Ag2S/CdS/TiO2 Nanotube Array Films with High Photocurrent Density by Spotting Sample Method
© Sun et al. 2015
Received: 18 May 2015
Accepted: 22 September 2015
Published: 1 October 2015
Ag2S/CdS/TiO2 hybrid nanotube array films (Ag2S/CdS/TNTs) were prepared by selectively depositing a narrow-gap semiconductor—Ag2S (0.9 eV) quantum dots (QDs)—in the local domain of the CdS/TiO2 nanotube array films by spotting sample method (SSM). The improvement of sunlight absorption ability and photocurrent density of titanium dioxide (TiO2) nanotube array films (TNTs) which were obtained by anodic oxidation method was realized because of modifying semiconductor QDs. The CdS/TNTs, Ag2S/TNTs, and Ag2S/CdS/TNTs fabricated by uniformly depositing the QDs into the TNTs via the successive ionic layer adsorption and reaction (SILAR) method were synthesized, respectively.
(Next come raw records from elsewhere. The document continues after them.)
Ba3WO6 (P21/c) / DFT (r2SCAN) / shear modulus μ: 32.1 GPa / Young's modulus (Y): 87.2 GPa / Poisson's ratio ν: 0.36 / density: 6.77 g cm⁻³ / hydrostatic bulk modulus: 104 GPa / universal anisotropy index (5G_V/G_R + K_V/K_R − 6): 1.6
La2NTeF (I-4m2) / DFT (r2SCAN) / shear modulus μ: 31.7 GPa / Young's modulus (Y): 82.3 GPa / Poisson's ratio ν: 0.30 / density: 6.37 g cm⁻³ / hydrostatic bulk modulus: 66.7 GPa / universal anisotropy index (5G_V/G_R + K_V/K_R − 6): 1.2
AgMnVO4 (Pnma) / r2SCAN+U / shear modulus μ: 35.0 GPa / Young's modulus (Y): 94.5 GPa / Poisson's ratio ν: 0.35 / density: 5.26 g cm⁻³ / hydrostatic bulk modulus: 103 GPa / universal anisotropy index (5G_V/G_R + K_V/K_R − 6): 0.16
SrPd2Ag (R-3m) / DFT (r2SCAN) / shear modulus μ: 33.3 GPa / Young's modulus (Y): 88.9 GPa / Poisson's ratio ν: 0.34 / density: 8.38 g cm⁻³ / hydrostatic bulk modulus: 90.1 GPa / universal anisotropy index (5G_V/G_R + K_V/K_R − 6): 0.39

Simulation summary

## FeMnO6Sr2 (space group P4/mmm, #123)
PET-OMat-S (machine-learned potential) results
lowest Γ-point phonon frequency excluding acoustic modes (imaginary reported as negative): 107.2 cm-1

## O2SnZn (space group P4/nmm, #129)
LDA results
lowest Γ-point phonon frequency excluding acoustic modes (imaginary reported as negative): -120.0 cm-1

## trigonal Te (space group P3221, #154)
PET-MAD-S 1.6+D3(BJ) (machine-learned potential) results
lowest Γ-point phonon frequency excluding acoustic modes (imaginary reported as negative): 86.62 cm-1

## NiSeSn (space group P213, #198)
MACE-MPA-0 (machine-learned potential) results
lowest Γ-point phonon frequency excluding acoustic modes (imaginary reported as negative): 74.54 cm-1

## Mg3P4Y2 (space group P-43m, #215)
MACE-MPA-0 (machine-learned potential) results
lowest Γ-point phonon frequency excluding acoustic modes (imaginary reported as negative): 94.95 cm-1

## SnGeSi2O8 (space group R3m)
rigid-ion Morse (force field) results
lowest Γ-point phonon frequency excluding acoustic modes (imaginary reported as negative): -125.6 cm-1

## Ge3Si3Sn2 (space group Cm, #8)
GFN1-xTB (tight binding) results
lowest Γ-point phonon frequency excluding acoustic modes (imaginary reported as negative): 32.58 cm-1

## Au2Br3K (space group Cmcm, #63)
PET-OMAD-S (machine-learned potential) results
lowest Γ-point phonon frequency excluding acoustic modes (imaginary reported as negative): -38.04 cm-1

The X-ray powder diffraction (XRD), scanning electron microscopy (SEM), transmission electron microscopy (TEM), and X-ray photoelectron spectrum (XPS) results demonstrated that the Ag2S/CdS/TNTs prepared by SSM and other films were successfully prepared. In comparison with the four films of TNTs, CdS/TNTs, Ag2S/TNTs, and Ag2S/CdS/TNTs by SILAR, the Ag2S/CdS/TNTs prepared by SSM showed much better absorption capability and the highest photocurrent density in UV-vis range (320~800 nm). The cycles of local deposition have great influence on their photoelectric properties. The photocurrent density of Ag2S/CdS/TNTs by SSM with optimum deposition cycles of 6 was about 37 times that of TNTs without modification, demonstrating their great prospective applications in solar energy utilization fields.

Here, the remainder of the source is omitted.